- _TASK INSTRUCTIONS_: The whole listing below is to be repeated without alteration.

PROVIDED MATERIAL Start Marker

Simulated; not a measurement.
{"formula": "V6NS2", "space_group": "C2/m", "property": "band gap", "method": {"name": "HSE06, without phonons or spin–orbit coupling", "program": "dft", "known_error": "In our tests HSE06 left no gap in two magnets that are measured to have one of about 1 eV or more."}, "notes": ["The calculation keeps the crystal's symmetry, so it could miss a gap that needs orbitals or charges to order, or atoms to pair."], "caution": "Some of these results are doubtful; see the notes after them.", "structure": {"cell": {"a": 9.735, "b": 3.127, "c": 7, "beta": 91}, "sites": [["V", "4i", 0.0449, 0, 0.7156], ["V", "4i", 0.3535, 0, 0.567], ["V", "4i", 0.3776, 0, 0.9496], ["N", "2a", 0, 0, 0], ["S", "4i", 0.2643, 0, 0.2437]], "relaxed_in": "r²SCAN", "starting_structure": "a calculated one from the Alexandria database"}, "values": {"band_gap_eV": 0.0, "sizes_of_the_largest_moments_within_atomic_spheres_μB": {"V": 1.28}}, "ground_state": {"method": "r²SCAN", "program": "dft", "energy_above_hull_meV_per_atom": 147, "band_gap_eV": 0.0, "magnetic_order": "antiferromagnetic", "kind_of_order_is_decided_in_this_method": false}, "notes_on_the_results": {"notes": ["The moments change markedly in HSE06: one on V is 1.11 μB, against 0.28 μB in r²SCAN.", "The remaining notes are on the crystal's structure and ground state.", "The magnetic order is undecided, since the lowest states are too close to rank with confidence. DFT often gives a metal weak moments that the real one lacks, so this one's may not be real."]}, "run_times": {"this_property": ["HSE06 single point with band energies (9 atoms, 144 k-points, bands at 13 k-points, spin-polarised): 80 s on 16 vCPUs (AMD EPYC).", "PBEsol+U single point, 6 runs (9 atoms, 24 k-points, spin-polarised): 7 to 39 s each on 4 vCPUs, summing to 1.7 min.", "PBEsol+U search for the lowest filling of the orbitals (9 atoms, 24 k-points, spin-polarised, light settings): 36 s on 4 vCPUs (AMD EPYC).", "HSE06 single point (9 atoms, 144 k-points, spin-polarised): 1.8 min on 16 vCPUs (Intel Xeon).", "Together these used 58 vCPU-minutes."]}}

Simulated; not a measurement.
{"formula": "SrLa2Se3", "space_group": "P-3m1", "property": "Bader charges", "method": {"name": "r²SCAN+rVV10, with Bader's analysis of the density", "program": "our DFT code", "known_error": "In our tests on over 100 crystals, our DFT code's and VASP's mean charges of an element differed by 0.01 e in the median, and by about 0.3 e at most, in perchlorates, where our DFT code's match a calculation with all the electrons."}, "notes": ["Sites are numbered by element in the order of the structure's list, and are given only where an element's atoms differ by 0.05 e or more.", "A Bader charge is not an oxidation state: in a salt it's usually smaller, and in an alloy it also counts how the atoms share the space.", "Our own script averages the atoms' charges, and gives any maximum of the density on a bond between two like atoms of a non-metal or metalloid to those atoms.", "Electrons between the atoms, as in an electride, count as an atom's unless the density has a maximum there."], "structure": {"cell": {"a": 4.328, "c": 10.649}, "sites": [["Sr", "1a", 0, 0, 0], ["La", "2d", "1/3", "2/3", 0.3436], ["Se", "1b", 0, 0, 0.5], ["Se", "2d", "1/3", "2/3", 0.8296]], "relaxed_in": "r²SCAN+rVV10", "starting_structure": "a calculated one from the Open Quantum Materials Database"}, "values": {"mean_charges_e": {"Sr": 1.46, "La": 1.56, "Se": -1.53}, "charges_of_unlike_sites_e": {"Se1": -1.6, "Se2": -1.49}, "mean_basin_volumes_Å3": {"Sr": 19.2, "La": 23.7, "Se": 35.4}}, "ground_state": {"method": "r²SCAN+rVV10", "program": "our DFT code", "energy_above_hull_meV_per_atom": 18, "magnetic_order": "none"}, "run_times": {"this_property": ["Our DFT code, r²SCAN+rVV10 single point with Bader charges (6 atoms, 576 k-points): 21 s on 4 vCPUs (AMD EPYC)."]}}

PROVIDED MATERIAL End Marker

- _SOLUTION FOR THIS PROBLEM_:
Simulated; not a measurement.
{"formula": "V6NS2", "space_group": "C2/m", "property": "band gap", "method": {"name": "HSE06, without phonons or spin–orbit coupling", "program": "dft", "known_error": "In our tests HSE06 left no gap in two magnets that are measured to have one of about 1 eV or more."}, "notes": ["The calculation keeps the crystal's symmetry, so it could miss a gap that needs orbitals or charges to order, or atoms to pair."], "caution": "Some of these results are doubtful; see the notes after them.", "structure": {"cell": {"a": 9.735, "b": 3.127, "c": 7, "beta": 91}, "sites": [["V", "4i", 0.0449, 0, 0.7156], ["V", "4i", 0.3535, 0, 0.567], ["V", "4i", 0.3776, 0, 0.9496], ["N", "2a", 0, 0, 0], ["S", "4i", 0.2643, 0, 0.2437]], "relaxed_in": "r²SCAN", "starting_structure": "a calculated one from the Alexandria database"}, "values": {"band_gap_eV": 0.0, "sizes_of_the_largest_moments_within_atomic_spheres_μB": {"V": 1.28}}, "ground_state": {"method": "r²SCAN", "program": "dft", "energy_above_hull_meV_per_atom": 147, "band_gap_eV": 0.0, "magnetic_order": "antiferromagnetic", "kind_of_order_is_decided_in_this_method": false}, "notes_on_the_results": {"notes": ["The moments change markedly in HSE06: one on V is 1.11 μB, against 0.28 μB in r²SCAN.", "The remaining notes are on the crystal's structure and ground state.", "The magnetic order is undecided, since the lowest states are too close to rank with confidence. DFT often gives a metal weak moments that the real one lacks, so this one's may not be real."]}, "run_times": {"this_property": ["HSE06 single point with band energies (9 atoms, 144 k-points, bands at 13 k-points, spin-polarised): 80 s on 16 vCPUs (AMD EPYC).", "PBEsol+U single point, 6 runs (9 atoms, 24 k-points, spin-polarised): 7 to 39 s each on 4 vCPUs, summing to 1.7 min.", "PBEsol+U search for the lowest filling of the orbitals (9 atoms, 24 k-points, spin-polarised, light settings): 36 s on 4 vCPUs (AMD EPYC).", "HSE06 single point (9 atoms, 144 k-points, spin-polarised): 1.8 min on 16 vCPUs (Intel Xeon).", "Together these used 58 vCPU-minutes."]}}

Simulated; not a measurement.
{"formula": "SrLa2Se3", "space_group": "P-3m1", "property": "Bader charges", "method": {"name": "r²SCAN+rVV10, with Bader's analysis of the density", "program": "our DFT code", "known_error": "In our tests on over 100 crystals, our DFT code's and VASP's mean charges of an element differed by 0.01 e in the median, and by about 0.3 e at most, in perchlorates, where our DFT code's match a calculation with all the electrons."}, "notes": ["Sites are numbered by element in the order of the structure's list, and are given only where an element's atoms differ by 0.05 e or more.", "A Bader charge is not an oxidation state: in a salt it's usually smaller, and in an alloy it also counts how the atoms share the space.", "Our own script averages the atoms' charges, and gives any maximum of the density on a bond between two like atoms of a non-metal or metalloid to those atoms.", "Electrons between the atoms, as in an electride, count as an atom's unless the density has a maximum there."], "structure": {"cell": {"a": 4.328, "c": 10.649}, "sites": [["Sr", "1a", 0, 0, 0], ["La", "2d", "1/3", "2/3", 0.3436], ["Se", "1b", 0, 0, 0.5], ["Se", "2d", "1/3", "2/3", 0.8296]], "relaxed_in": "r²SCAN+rVV10", "starting_structure": "a calculated one from the Open Quantum Materials Database"}, "values": {"mean_charges_e": {"Sr": 1.46, "La": 1.56, "Se": -1.53}, "charges_of_unlike_sites_e": {"Se1": -1.6, "Se2": -1.49}, "mean_basin_volumes_Å3": {"Sr": 19.2, "La": 23.7, "Se": 35.4}}, "ground_state": {"method": "r²SCAN+rVV10", "program": "our DFT code", "energy_above_hull_meV_per_atom": 18, "magnetic_order": "none"}, "run_times": {"this_property": ["Our DFT code, r²SCAN+rVV10 single point with Bader charges (6 atoms, 576 k-points): 21 s on 4 vCPUs (AMD EPYC)."]}}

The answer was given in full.